### WHAT YOU ARE ASKED TO DO
In the forum thread about counting unique investors per round, what name does the first response give to the helper column it defines?

### SOURCE DOCUMENT

····················

I have a Dataframe with 3 columns:
ID Round Investor
X 1 A
X 2 A
X 2 B
X 3 A
Y 1 A
Y 1 B
Y 1 C
Y 2 B
Y 2 D
And want to count the number of unique investors for each round for each ID. But I dont want it to recount the investor if it has been in the previous round. The code I am using is:
print(df.groupby(['ID', 'Round'])['Investor'].nunique())
Which results in:
ID Round Unique Investor
X 1 1
2 2
2 2
3 1
Y 1 3
1 3
1 3
2 2
2 2
But I dont what it to count when an investor have invested in a earlier round for the same ID:
ID Round Unique Investor
X 1 1
2 1
2 1
3 0
Y 1 3
1 3
1 3
2 1
2 1
Any help is greatly appreciated!
CodePudding user response:
You can define a helper column Investor2
which is grouped under ID
and dropped duplicates within the same ID
with Series.drop_duplicates
Then, group by ID
and Round
as you did before on this Investor2
column with .transform()
and nunique
, as follows:
df['Unique Investor'] = (
df.assign(Investor2=df.groupby('ID')['Investor'].apply(pd.Series.drop_duplicates).droplevel(0))
.groupby(['ID', 'Round'])['Investor2'].transform('nunique')
)
Result:
print(df)
ID Round Investor Unique Investor
0 X 1 A 1
1 X 2 A 1
2 X 2 B 1
3 X 3 A 0
4 Y 1 A 3
5 Y 1 B 3
6 Y 1 C 3
7 Y 2 B 1
8 Y 2 D 1
CodePudding user response:
One possible solution is to drop the duplicates, based on 'ID' and Investor, groupby ID and Round to get number of uniques, and merge the result back to the main dataframe:
dups = ['ID', 'Investor']
group = ['ID', 'Round']
mapping = (df.drop_duplicates(subset = dups)
.groupby(group)
.Investor
.nunique()
)
(df.filter(group)
.merge(mapping, left_on = group,
right_index = True, how = 'left')
.fillna(0, downcast='infer')
)
ID Round Investor
0 X 1 1
1 X 2 1
2 X 2 1
3 X 3 0
4 Y 1 3
5 Y 1 3
6 Y 1 3
7 Y 2 1
8 Y 2 1

····················

### EXERCISE DATA
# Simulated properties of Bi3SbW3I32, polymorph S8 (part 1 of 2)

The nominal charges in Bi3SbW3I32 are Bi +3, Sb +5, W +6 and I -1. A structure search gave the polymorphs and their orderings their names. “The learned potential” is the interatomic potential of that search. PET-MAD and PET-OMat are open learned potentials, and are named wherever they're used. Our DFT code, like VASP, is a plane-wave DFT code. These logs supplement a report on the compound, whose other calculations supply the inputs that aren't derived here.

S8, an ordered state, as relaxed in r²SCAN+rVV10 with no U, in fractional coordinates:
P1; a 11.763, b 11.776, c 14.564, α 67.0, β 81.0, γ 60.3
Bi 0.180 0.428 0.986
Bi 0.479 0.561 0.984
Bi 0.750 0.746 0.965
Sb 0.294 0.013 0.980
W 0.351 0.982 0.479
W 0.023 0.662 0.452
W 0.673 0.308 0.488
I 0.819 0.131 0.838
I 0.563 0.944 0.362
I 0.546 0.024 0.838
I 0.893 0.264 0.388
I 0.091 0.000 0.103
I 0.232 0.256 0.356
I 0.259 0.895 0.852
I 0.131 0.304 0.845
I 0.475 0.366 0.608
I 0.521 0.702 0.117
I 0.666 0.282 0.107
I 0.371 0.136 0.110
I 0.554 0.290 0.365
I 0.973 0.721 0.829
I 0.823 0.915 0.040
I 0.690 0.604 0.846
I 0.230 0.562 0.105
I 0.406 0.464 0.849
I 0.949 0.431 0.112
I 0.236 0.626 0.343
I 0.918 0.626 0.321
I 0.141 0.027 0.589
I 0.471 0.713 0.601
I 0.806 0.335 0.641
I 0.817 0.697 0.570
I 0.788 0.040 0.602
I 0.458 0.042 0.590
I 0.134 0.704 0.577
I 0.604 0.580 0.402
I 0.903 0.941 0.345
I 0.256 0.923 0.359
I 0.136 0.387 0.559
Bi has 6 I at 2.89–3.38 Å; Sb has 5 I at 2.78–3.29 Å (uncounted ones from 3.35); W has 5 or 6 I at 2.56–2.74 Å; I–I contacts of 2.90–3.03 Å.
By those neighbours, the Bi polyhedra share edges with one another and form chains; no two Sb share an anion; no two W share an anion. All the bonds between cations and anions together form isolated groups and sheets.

····················

### TASK RESULT
Investor2